Threat from deadly Western wildfires persists


Alex Nelson monitors a backfire, flames lit by firefighters to burn off vegetation, while battling the Mosquito Fire in the Volcanoville community of El Dorado County, Calif., on Friday, Sept. 9, 2022. Nelson is part of Alaska’s Pioneer Peak Interagency Hotshot crew. (AP Photo/Noah Berger)

(NewsNation) — The deadly Fairview Fire that’s been burning in Riverside County, California, for nearly a week is now nearly half contained thanks to drenching rain from Tropical Storm Kay.

“And the rain that we have received has come in a nice steady rainfall as opposed to a heavy deluge,” said fire command meteorologist Matt Mehle.

According to a Cal Fire incident report Sunday, “Cooler temperatures and higher humidity assisted with moderating some fire activity,” but higher winds allowed the flames to push to the north and northeast.”

But now, there are some new concerns.

“You’ve got wetlands, you’ve got muddy areas, the traction’s really bad out there, you’ve got the possibility of falling trees and electricity that may have been affected,” said Doug Ulibarri of the Califoirnia incident management team.

The bigger incident now is the Mosquito Fire, which broke out Tuesday night and has already scorched nearly 42,000 acres — an area three times the size of Manhattan.

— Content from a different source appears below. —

Compound; Space group; Method; Result
hexagonal BaP (barium phosphide); P-62m; r2SCAN+rVV10; "mean Bader basin volume (Ba) 30.2 Å³; mean Bader basin volume (P) 35.9 Å³"
tetragonal Y3BC3; P4/mmm; r2SCAN; "mean Bader basin volume (Y) 14.4 Å³; mean Bader basin volume (B) 5.5 Å³; mean Bader basin volume (C) 19.4 Å³"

According to Mosquito Fire spokesperson Chris Valenzuela, the“fire is pretty much a wild animal, we can’t tame it, we can just try to control it and extinguish it.”

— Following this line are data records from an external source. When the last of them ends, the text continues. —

Simulation summary

When A15 niobium-germanium is calculated with r2SCAN0, the length of lattice vector a is 5.122 Å. Experiment gives Nb3Ge (Pm-3n) a = 5.143 Å (A15, CVD, unirradiated, about 76 at% Nb, X-ray diffraction).
When MnPt in P4/mmm is calculated with rVV10, the length of lattice vector a is 2.828 Å and the c lattice constant is 3.735 Å. Measurements on it find a = 2.827, c = 3.669 Å (diffraction).
When rock salt lead sulfide is calculated with r2SCAN, the length of lattice vector a is 5.975 Å. Measurements on it find a = 5.93 Å (rock salt, 298 K).
When orthorhombic zinc silicon nitride is calculated with r2SCAN, the length of lattice vector a is 5.229 Å, the lattice constant b is 6.251 Å and the c lattice constant is 5.019 Å. In the lab, ZnSiN2 (Pna21) shows a = 5.246, b = 6.28, c = 5.022 Å (powder XRD, on the paper's own axes).
We ran optB86b-vdW on orthorhombic zinc monoantimonide and found that its length of lattice vector a is 6.242 Å, its lattice constant b is 7.752 Å and its c lattice constant is 8.129 Å. As measured, ZnSb (Pbca) has a = 6.205, b = 7.746, c = 8.103 Å (orthorhombic ZnSb, 300 K, powder XRD, on the paper's own axes).
When KIn(TeO3)2 in Pnma, No. 62 is calculated with LDA, the length of lattice vector a is 12.840 Å, the lattice constant b is 5.841 Å and the c lattice constant is 7.834 Å. Experimentally, KIn(TeO3)2 (Pnma) has a = 13.304, b = 5.834, c = 8.251 Å (298 K, diffraction, on the paper's own axes).
When tetragonal Heusler Rh2FeSn is calculated with B3LYP, the length of lattice vector a is 4.213 Å and the c lattice constant is 7.013 Å. In experiments on Rh2FeSn (I4/mmm), a = 4.15, c = 6.91 Å.
When fluorite-type lanthanum dihydride is calculated with SCAN, the length of lattice vector a is 5.656 Å. When it is measured, a = 5.663 Å (fluorite).
We ran HSE06 on Bi7O5F11 in C2, No. 5 (remark: it relaxed far from the starting structure) and found that its length of lattice vector a is 13.592 Å, its lattice constant b is 5.619 Å, its c lattice constant is 9.204 Å and its lattice angle β is 96.01 °. Measurements on Bi7O5F11 (C2) find a = 13.524, b = 5.529, c = 9.189 Å (293 K, powder X-ray diffraction, on the paper's own axes).
When K3Mo10O30 in C2/m is calculated with r2SCAN0, the length of lattice vector a is 18.449 Å, the lattice constant b is 7.481 Å, the c lattice constant is 9.973 Å and the lattice angle β is 119.08 °.
We ran PBE on zirconium trisulfide in P21/m, No. 11 and found that its length of lattice vector a is 5.194 Å, its lattice constant b is 3.650 Å, its c lattice constant is 9.900 Å and its lattice angle β is 95.23 °. Experiment gives it a = 5.124, b = 3.624, c = 8.98 Å (diffraction, on the paper's own axes).
When cubic calcium zirconate is calculated with vdW-DF3-opt2, the length of lattice vector a is 4.111 Å. Experiment gives it a = 4.02 Å (diffraction).
We ran r2SCAN on potassium tetracyanozincate in Fd-3m, No. 227 and found that its length of lattice vector a is 12.508 Å. In the lab, it shows a = 12.54 Å (spinel).
We ran r2SCAN+D3 on Ti2CS in P63/mmc and found that its length of lattice vector a is 3.185 Å and its c lattice constant is 11.165 Å. Measurements on Ti2CS (P63/mmc) find a = 3.216, c = 11.22 Å (211 MAX phase).
We ran revPBE+D3 on α-bismuth triborate in C2, No. 5 and found that its length of lattice vector a is 7.262 Å, its lattice constant b is 4.881 Å, its c lattice constant is 6.536 Å and its lattice angle β is 104.88 °. In experiments on BiB3O6 (C2), a = 7.12, b = 4.995, c = 6.508 Å (four-circle X-ray diffraction, on the paper's own axes).
We ran BEEF-vdW on cubic Laves phase LuIr2 and found that its length of lattice vector a is 7.539 Å. As measured, it has a = 7.443 Å (diffraction).
When C15 CaAl2 is calculated with OFR2, the length of lattice vector a is 7.942 Å. In the lab, it shows a = 8.038 Å (Cu2Mg type).
When ytterbium dialuminide in Fd-3m, No. 227 is calculated with PBEsol, the length of lattice vector a is 7.787 Å. When it is measured, a = 7.884 Å (powder XRD).
When anti-NiAs-type chromium monohydride is calculated with r2SCAN+D4, the length of lattice vector a is 2.802 Å and the c lattice constant is 4.519 Å. Experimentally, it has a = 2.719, c = 4.433 Å (powder, 8 K, neutron diffraction).
We ran SCAN on lanthanum tritelluride in Cmcm, No. 63 and found that its length of lattice vector a is 4.396 Å, its lattice constant b is 27.224 Å and its c lattice constant is 4.396 Å. Experimentally, LaTe3 (Cmcm) has a = 4.404, c = 4.421 Å (single crystal, synchrotron X-ray diffraction, on the paper's own axes).
We ran B3LYP on Cu2CdSiS4 in Pmn21 and found that its length of lattice vector a is 7.753 Å, its lattice constant b is 6.629 Å and its c lattice constant is 6.365 Å. Experimentally, it has a = 7.609, b = 6.481, c = 6.249 Å (single crystal, 296 K, single-crystal XRD, on the paper's own axes).
We ran RPBE on Ba3GeS5 in Pnma and found that its length of lattice vector a is 12.463 Å, its lattice constant b is 9.686 Å and its c lattice constant is 8.938 Å. When it is measured, a = 12.053, b = 9.55, c = 8.598 Å (296 K, diffraction, on the paper's own axes).
We ran r2SCANh on rock salt europium selenide and found that its length of lattice vector a is 6.177 Å. In the lab, it shows a = 6.191 Å (298 K).
When lawsonite (CaAl2Si2O7(OH)2·H2O) in Cmcm, No. 63 is calculated with PBE0, the length of lattice vector a is 5.832 Å, the lattice constant b is 8.837 Å and the c lattice constant is 13.123 Å. As measured, it has a = 5.852, b = 8.797, c = 13.126 Å (296 K, diffraction, on the paper's own axes).
When NaCl-type potassium bromide is calculated with r2SCAN+rVV10, the length of lattice vector a is 6.540 Å. In experiments on it, a = 6.59 Å (rock salt, single crystal, X-ray diffraction).
We ran r2SCAN on BaV2O5(SeO3) in Pnma and found that its length of lattice vector a is 14.051 Å, its lattice constant b is 5.366 Å and its c lattice constant is 9.020 Å. As measured, it has a = 13.929, b = 5.379, c = 8.985 Å (296 K, diffraction, on the paper's own axes).
We ran rev-vdW-DF2 on Zr2Ga in I4/mcm and found that its length of lattice vector a is 6.672 Å and its c lattice constant is 5.417 Å. In experiments on Zr2Ga (I4/mcm), a = 6.712, c = 5.443 Å (CuAl2 type).
We ran PBEsol on cerium monosilicide in Pnma, No. 62 and found that its length of lattice vector a is 8.113 Å, its lattice constant b is 3.838 Å and its c lattice constant is 5.738 Å. In experiments on it, a = 8.3, b = 3.955, c = 5.952 Å (diffraction, on the paper's own axes).
When gamma-silicon nitride in Fd-3m, No. 227 is calculated with HSE06+D3, the length of lattice vector a is 7.658 Å. Experimentally, it has a = 7.734 Å (γ (cubic spinel), synchrotron radiation).
We ran HSE06+D3 on Ba9SrTi10O30 in P4, No. 75 and found that its length of lattice vector a is 8.776 Å and its c lattice constant is 7.980 Å.
We ran HSEsol on delta-tantalum nitride in Fm-3m, No. 225 and found that its length of lattice vector a is 4.356 Å. When TaN (Fm-3m) is measured, a = 4.33 Å (cubic).
When TlTaS3 in Pnma, No. 62 is calculated with PBEsol, the length of lattice vector a is 9.139 Å, the lattice constant b is 3.464 Å and the c lattice constant is 14.152 Å. Measurements on it find a = 9.228, b = 3.503, c = 14.209 Å (diffraction, on the paper's own axes).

Containment is only at 10% and flames are still threatening almost 6,000 homes in Placer and El Dorado Counties. Over 11-thousand people remain evacuated.

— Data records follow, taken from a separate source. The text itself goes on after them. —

1. TiSiC₂ (#160), -1% strain applied along the [0001] axis: WC energy relative to the unstrained cell 1.205 meV/atom, uniaxial stress, positive in tension -3.285 GPa
2. litharge (PbO), (110) in-plane biaxial strain of +3%: r2SCAN+rVV10 energy relative to the unstrained cell 10.03 meV/atom, mean in-plane stress, positive in tension 2.534 GPa
3. B1 CaO, +0.8% strain applied along the [110] axis: r2SCAN+D3(BJ) energy relative to the unstrained cell 0.540 meV/atom, uniaxial stress, positive in tension 1.587 GPa
4. rocksalt SnTe, uniaxially strained by -2.25% along [001], zero transverse strain: DFT (LDA) energy relative to the unstrained cell 7.970 meV/atom, uniaxial stress, positive in tension -3.834 GPa
5. calcium thorium sulfide Ca₂ThS₄ (#65), -3% strain applied along the [001] axis: DFT-r2SCAN energy relative to the unstrained cell 7.388 meV/atom, uniaxial stress, positive in tension -2.868 GPa
6. Sr₂AsBr (#166), (0001) in-plane biaxial strain of +2.4%: WC energy relative to the unstrained cell 6.957 meV/atom, mean in-plane stress, positive in tension 1.399 GPa
7. Ca₂VAsO₇ (#8), -0.5% strain applied along the [100] axis: DFT-PBEsol energy relative to the unstrained cell 0.111 meV/atom, uniaxial stress, positive in tension -0.487 GPa
8. indium gallium aluminum oxide In₂GaAlO₆ (#187), (0001) plane strained biaxially by +2.4%, remaining dimensions unchanged: PET-OMAD-S (machine-learned potential) energy relative to the unstrained cell 16.31 meV/atom, mean in-plane stress, positive in tension 9.140 GPa
9. lead cadmium telluride Pb₃CdTe₄ (#47), (001) in-plane biaxial strain of -2%: DFT-PBEsol (remark: doubtful) energy relative to the unstrained cell 7.386 meV/atom
10. rhombohedral BiAlO₃, (11-20) in-plane biaxial strain of +0.8%: DFT-r2SCAN energy relative to the unstrained cell 1.192 meV/atom, mean in-plane stress, positive in tension 2.118 GPa
11. ordered Sc₀.₅Al₀.₅N (#26), uniaxially strained by +1.5% along [010], zero transverse strain: PET-MAD-S 1.6 (machine-learned potential) (remark: doubtful: it relaxed to a cell whose proportions differ from the given one's by over 8%) energy relative to the unstrained cell 2.293 meV/atom, uniaxial stress, positive in tension 4.001 GPa
12. barium lead iodide BaPbI (#166), +3% strain applied along the [11-20] axis: r2SCAN+rVV10 energy relative to the unstrained cell 2.751 meV/atom, uniaxial stress, positive in tension 0.674 GPa
13. zincblende Sn₀.₅Ge₀.₅, (001) in-plane biaxial strain of +3%: GFN1-xTB (tight binding) energy relative to the unstrained cell 10.59 meV/atom, mean in-plane stress, positive in tension 1.966 GPa
14. Ba₂Ag₂SeTeF₂ (#99), (100) in-plane biaxial strain of -1.5%: DFT-r2SCAN energy relative to the unstrained cell 3.105 meV/atom, mean in-plane stress, positive in tension -1.420 GPa
15. ordered Si₁.₅Ge₀.₅C₃ (#8), (100) plane strained biaxially by +1.5%, remaining dimensions unchanged: OFR2 energy relative to the unstrained cell 6.523 meV/atom, mean in-plane stress, positive in tension 7.206 GPa
16. Rb₃Al₂GaBi₃H₃ (#146), uniaxially strained by +3% along [1-100], zero transverse strain: DFT-PBEsol energy relative to the unstrained cell 4.470 meV/atom, uniaxial stress, positive in tension 1.686 GPa
17. RbK2LaBr6 (R3), +0.5% biaxial strain in the (0001) plane: MACE-MPA-0+D3(BJ) (machine-learned potential) energy relative to the unstrained cell 0.128 meV/atom, mean in-plane stress, positive in tension 0.101 GPa
18. hexagonal diamond Si (P63/mmc), -1.5% biaxial strain in the (0001) plane: DFT-PBEsol energy relative to the unstrained cell 6.606 meV/atom, mean in-plane stress, positive in tension -3.538 GPa
19. AuCl (I41/amd), +3% biaxial strain in the (001) plane: MACE-MPA-0 (machine-learned potential) energy relative to the unstrained cell 2.807 meV/atom, mean in-plane stress, positive in tension 0.525 GPa
20. silver cadmium indium sulfide AgCd₂InS₄ (#121), (001) in-plane biaxial strain of -3%: DFT-PBEsol energy relative to the unstrained cell 6.864 meV/atom, mean in-plane stress, positive in tension -1.535 GPa
21. Al₃PAs₂ (#119), (001) in-plane biaxial strain of +2%: SG4 energy relative to the unstrained cell 5.728 meV/atom, mean in-plane stress, positive in tension 2.081 GPa
22. corundum-type V₂O₃ (#167), (10-10) in-plane biaxial strain of -3.6%: PET-OMat-S (machine-learned potential) energy relative to the unstrained cell 24.56 meV/atom, mean in-plane stress, positive in tension -10.51 GPa
23. BaZrO3 (I4/mcm), +1.5% biaxial strain in the (001) plane: DFT-PBEsol energy relative to the unstrained cell 6.063 meV/atom, mean in-plane stress, positive in tension 4.388 GPa
24. VPt3 (Pm-3m), +1% uniaxial strain along [111]: MEAM (force field) energy relative to the unstrained cell 1.185 meV/atom, uniaxial stress, positive in tension 2.630 GPa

Cal Fire expects it will take at least a month for full containment of the Mosquito Fire.

The blazes are among more than 90 active fires across the country, including in Montana, California and Idaho, the National Interagency Fire Center said

“I have a little anxiety, running around. The unknown is the hardest part. But I know a lot of people, especially in Michigan bluff, they lost a lot.” said Gary Magnesen who was evacuated due to the spreading flames of the Mosquito Fire.

There were 18 large fires burning in Oregon and Washington, leading to evacuations and targeted power outages in Oregon as the challenge of dry and windy conditions continued in the region.

In Oregon, the Cedar Creek fire has devoured over 50,000 acres in Lane County, forcing evacuations in two towns.

Like evacuees in California, many can only wait and wonder.

“Worried, scared to death that weren’t gonna have a home when we got back. And we still don’t know. We still don’t know,”said evacuee Derek Jones.

The Associated Press contributed to this report.